PROBLEM DESCRIPTION: In the thread below about null values in Spark, what does the reply say is the problem?

── EXTRACT TO READ

0

When importing data from a MS SQL database, there is the potential for null values. In Spark, DataFrames are able to handle the null values. But when I try to convert the DataFrame to a strongly typed Dataset, I receive encoder errors.

Here's a simple example:

case class optionTest(var a: Option[Int], var b: Option[Int])

object testObject {
  def main(args: Array[String]): Unit = {
    import spark.implicits._
    val df = spark.sparkContext.parallelize(Seq(input)).toDF()

    val df2 = Seq((1, 3), (3, Option(null)))
                 .toDF("a", "b")
                 .as[optionTest]

    df2.show()
  }
}

Here is the error for this case:

No Encoder found for Any
- field (class: "java.lang.Object", name: "_2")
- root class: "scala.Tuple2"
java.lang.UnsupportedOperationException: No Encoder found for Any
- field (class: "java.lang.Object", name: "_2")
- root class: "scala.Tuple2"

What is the recommended approach to handle nullable values when creating a Dataset from a DataFrame?

terminatur
  • 628
  • 1
  • 6
  • 21

2 Answers2

2

The problem is that your Dataframe doesn't match your case class.

Your first pair is an (Int, Int), and your second is an (Int, Option[Null]).

The easy thing to note is that if you want to represent an Option[Int], the value will be either Some(3), for example, or None for an absent value.

The tricky thing to note is that in Scala Int is a subclass of AnyVal while nullable references, which should be almost nonexistent in the Scala code you write, are on the AnyRef side of the Scala object hierarchy.

────
── DATA EXTRACT

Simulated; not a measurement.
{"formula": "Y3Pd4Zn2", "space_group": "C2/m", "property": "orbital make-up of the electronic states", "method": {"name": "r²SCAN, with Löwdin's projections of the states", "program": "our DFT code", "known_error": "In our tests on 61 crystals, our DFT code and VASP agreed within 0.05 eV on a centre and 1 point on a share nine times in ten, but another choice of orbitals often changes a share by 10 to 60% of itself, and typically moves a centre by 0.1 eV, or by 0.3 for an early metal's d and 0.7 for a metal's p."}, "notes": ["Our DFT code projects the states on free atoms' orbitals, made orthogonal by Löwdin's method, and our own script averages over energy, so counts and shares are approximate.", "A shell's centre is the mean energy of the middle 80% of its filled states, over all its element's atoms, and its marks are the means around their 10% and 90% points. Its count includes its share of the bonds, so a formally empty shell has one too.", "In our tests against measurement (in arXiv:1505.05245 and arXiv:2007.11150), r²SCAN put the d states of Zn and Cd 1.6 to 3.2 eV too high.", "Energies are from the Fermi level, and states are counted down to −12 eV, or −17 for Y 4d and Zn 3d. A shell may have gaps between its marks, so its centre is a mean and needn't be a level. Weight in a distant band can pull a mark far out, and the centre too.", "Densities of states are of both spins, and are converged to about 5%, except beside narrow peaks and in dips. Those at the Fermi level are averaged over about 0.1 eV, so beside a steep edge they take in its tail.", "The rest of the states lies in shells that aren't named, such as most elements' outer s, or in no orbital, as between the atoms. Most metals' empty p shells aren't projected on, so their neighbours' counts and shares take in part of that weight.", "The d shell of Y is wide enough to take in part of the neighbours' states, so its weight in the filled states and at the Fermi level can be too high."], "values": {"filled_shells": {"Y 4d": {"electrons_per_atom": 2.0, "centre_eV": -2.47, "lower_mark_eV": -5.0, "upper_mark_eV": -0.3}, "Pd 4d": {"electrons_per_atom": 9.4, "centre_eV": -3.3, "lower_mark_eV": -4.4, "upper_mark_eV": -2.2}, "Zn 3d": {"electrons_per_atom": 10.0, "centre_eV": -7.36, "lower_mark_eV": -7.5, "upper_mark_eV": -7.1}}, "states_at_the_fermi_level_per_eV_per_atom": 0.56, "mean_states_per_eV_per_atom_in_ranges_from_the_fermi_level": {"−1.5 to 0 eV": 0.4, "−0.3 to 0 eV": 0.5, "0 to 0.3 eV": 0.65, "0 to 1.5 eV": 0.68}, "shares_at_the_fermi_level_percent": {"Y 4d": 50, "Pd 4d": 11, "the rest": 38}, "states_at_the_fermi_level_per_eV_per_atom_of_its_element": {"Y 4d": 0.85, "Pd 4d": 0.14, "Zn 3d": 0.008}}, "structure": {"cell": {"a": 10.754, "b": 4.27, "c": 8.593, "beta": 114.99}, "sites": [["Y", "2a", 0, 0, 0], ["Y", "4i", 0.359, 0, 0.3069], ["Pd", "4i", 0.0837, 0, 0.4143], ["Pd", "4i", 0.2865, 0, 0.9306], ["Zn", "4i", 0.3409, 0, 0.673]], "relaxed_in": "r²SCAN", "starting_structure": "a calculated one from the Alexandria database"}, "ground_state": {"method": "r²SCAN", "program": "our DFT code", "energy_above_hull_meV_per_atom": 46, "magnetic_order": "none"}, "notes_on_the_results": {"notes": ["Within 1.5 eV of the Fermi level the density of states, per eV and atom and averaged over about 0.1 eV, is highest (0.85) at +1.20 eV. Within 1.5 eV of the Fermi level it is lowest (0.35) at −0.70 eV."]}, "run_times": {"this_property": ["Our DFT code, r²SCAN single point with density of states (9 atoms, 10×10×10 k-mesh, 18×18×18 k-mesh for the density of states): 1.7 min on 16 vCPUs (AMD EPYC)."]}}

────

WRITTEN RESPONSE: The DataFrame doesn't match the case class.